AI models often rely on "spurious correlations," making decisions based on unimportant and potentially misleading information. Researchers have now discovered these learned spurious correlations can be traced to a very small subset of the training data and have demonstrated a technique that overcomes the problem.
"This technique is novel in that it can be used even when you have no idea what spurious correlations the AI is relying on," says Jung-Eun Kim, corresponding author of a paper on the work and an assistant professor of computer science at North Carolina State University. "If you already have a good idea of what the spurious features are, our technique is an efficient and effective way to address the problem. However, even if you are simply having performance issues, but don't understand why, you could still use our technique to determine whether a spurious correlation exists and resolve that issue."
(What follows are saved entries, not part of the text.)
{"compound": "amorphous Al2O3 film surface with an areal OH density of 7.2/nm²", "system": "1-octanethiol adsorbed, lateral cell area 2.22 nm², under 10 Pa of gas", "method": "transition-state theory on HSE06-D3(BJ)//r²SCAN+rVV10", "remark": "not checked against measurements; one patch of a glass that a learned potential made; the slab has a lower form", "log10 θeq of the intact molecule at 250 °C, neglecting reactions": -2.7}
{"compound": "methylated amorphous SiO2 with 2.8 Si-CH3/nm² and 1.4 OH/nm² (model of SiOCH)", "system": "tricarbonyl(trimethylenemethane)ruthenium adsorbed on a full inhibitor layer of acetic acid (bound by AcOH + OH* → C2H3O2* + H2O; 0.7 per nm²), lateral cell area 1.45 nm², under 10 Pa of gas", "method": "transition-state theory on r²SCAN+rVV10", "remark": "not checked against measurements; one patch of a glass that a learned potential made; the slab may have a lower form; with estimated vibrations", "log10 θeq of the intact molecule at 250 °C, neglecting reactions": -9.4}
{"compound": "non-crystalline Si3N4 with 4.3 surface NH2 and 4.3 surface NH per square nanometer", "system": "RuO4 adsorbed on a full inhibitor layer of benzenethiol (bound by PhSH + NH2* → C6H5S* + NH3; 3.4 per nm²), lateral cell area 1.16 nm², under 10 Pa of gas", "method": "transition-state theory on rev-vdW-DF2//r²SCAN+rVV10", "remark": "not checked against measurements; one patch of a glass that a learned potential made; the slab has a lower form; with estimated vibrations", "log10 θeq of the intact molecule at 250 °C, neglecting reactions": -9.3}
{"compound": "W(110) (clean surface)", "system": "HfCl4 adsorbed on a full inhibitor layer of hexafluoroacetylacetone (enol) (bound by Hhfac → C5HO2F6* + ½ H2; 2.0 per nm²), lateral cell area 1.48 nm², under 10 Pa of gas", "method": "transition-state theory on rev-vdW-DF2//r²SCAN+rVV10", "remark": "not checked against measurements; with estimated vibrations", "log10 θeq of the intact molecule at 250 °C, neglecting reactions": -10.2}
{"compound": "Ru(0001) (clean surface)", "system": "HfCl4 adsorbed on a full inhibitor layer of CF3COOH (bound by CF3COOH → C2O2F3* + ½ H2; 6.3 per nm²), less one molecule per cell,, lateral cell area 1.57 nm², under 10 Pa of gas", "method": "transition-state theory on r²SCAN+rVV10", "remark": "not checked against measurements; with estimated vibrations", "log10 θeq of the intact molecule at 250 °C, neglecting reactions": -10.2}
{"compound": "TiN(100) (clean surface)", "system": "RuO4 adsorbed on a full inhibitor layer of butylphosphonic acid (bound by BuPO3H2 → PC4H10O3* + ½ H2; 5.6 per nm²), less one molecule per cell,, lateral cell area 1.78 nm², under 10 Pa of gas", "method": "transition-state theory on rev-vdW-DF2//r²SCAN+rVV10", "remark": "not checked against measurements; its electronic state is in doubt; the adsorbed precursor is ionized, so this holds only at about one per cell; with estimated vibrations", "log10 θeq of the intact molecule at 250 °C, neglecting reactions": -2.1}
{"compound": "bare Mo(110)", "system": "bis(ethylcyclopentadienyl)ruthenium adsorbed on a full inhibitor layer of ethanol (bound by EtOH → C2H5O* + ½ H2; 5.9 per nm²), 1.54 nm² cell, gas at 10 Pa", "method": "transition-state theory on optB88-vdW//r²SCAN+rVV10", "remark": "not checked against measurements; with estimated vibrations", "log10 θeq of the intact molecule at 250 °C, neglecting reactions": -7.1}
{"compound": "amorphous HfO2 film surface with an areal OH density of 6.7/nm²", "system": "HfCl4 adsorbed on a full inhibitor layer of butylamine (bound by BuNH2 + OH* → C4H10N* + H2O; 4.2 per nm²), lateral cell area 1.19 nm², under 10 Pa of gas", "method": "transition-state theory on rev-vdW-DF2//r²SCAN+rVV10", "remark": "not checked against measurements; it binds more strongly between the inhibitors; one patch of a glass that a learned potential made; rates may be too high at low temperature; with estimated vibrations", "log10 θeq of the intact molecule at 250 °C, neglecting reactions": -10.9}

Spurious correlations are generally caused by simplicity bias during AI training. Practitioners use data sets to train AI models to perform specific tasks. For example, an AI model could be trained to identify photographs of dogs. The training data set would include pictures of dogs where the AI is told a dog is in the photo. During the training process, the AI will begin identifying specific features that it can use to identify dogs. However, if many of the dogs in the photos are wearing collars, and because collars are generally less complex features of a dog than ears or fur, the AI may use collars as a simple way to identify dogs. This is how simplicity bias can cause spurious correlations.
"And if the AI uses collars as the factor it uses to identify dogs, the AI may identify cats wearing collars as dogs," Kim says.
Conventional techniques for addressing problems caused by spurious correlations rely on practitioners being able to identify the spurious features that are causing the problem. They can then address this by modifying the data sets used to train the AI model. For example, practitioners might increase the weight given to photos in the data set that include dogs that are not wearing collars.
However, in their new work, the researchers demonstrate that it is not always possible to identify the spurious features that are causing problems - making conventional techniques for addressing spurious correlations ineffective.
"Our goal with this work was to develop a technique that allows us to sever spurious correlations even when we know nothing about those spurious features," Kim says.
The new technique relies on removing a small portion of the data used to train the AI model.
"There can be significant variation in the data samples included in training data sets," Kim says. "Some of the samples can be very simple, while others may be very complex. And we can measure how 'difficult' each sample is based on how the model behaved during training.
"Our hypothesis was that the most difficult samples in the data set can be noisy and ambiguous, and are most likely to force a network to rely on irrelevant information that hurt a model's performance," Kim explains. "By eliminating a small sliver of the training data that is difficult to understand, you are also eliminating the hard data samples that contain spurious features. This elimination overcomes the spurious correlations problem, without causing significant adverse effects."
The researchers demonstrated that the new technique achieves state-of-the-art results - improving performance even when compared to previous work on models where the spurious features were identifiable.
The peer-reviewed paper, "Severing Spurious Correlations with Data Pruning," will be presented at the International Conference on Learning Representations (ICLR), being held in Singapore from April 24-28. First author of the paper is Varun Mulchandani, a Ph.D. student at NC State.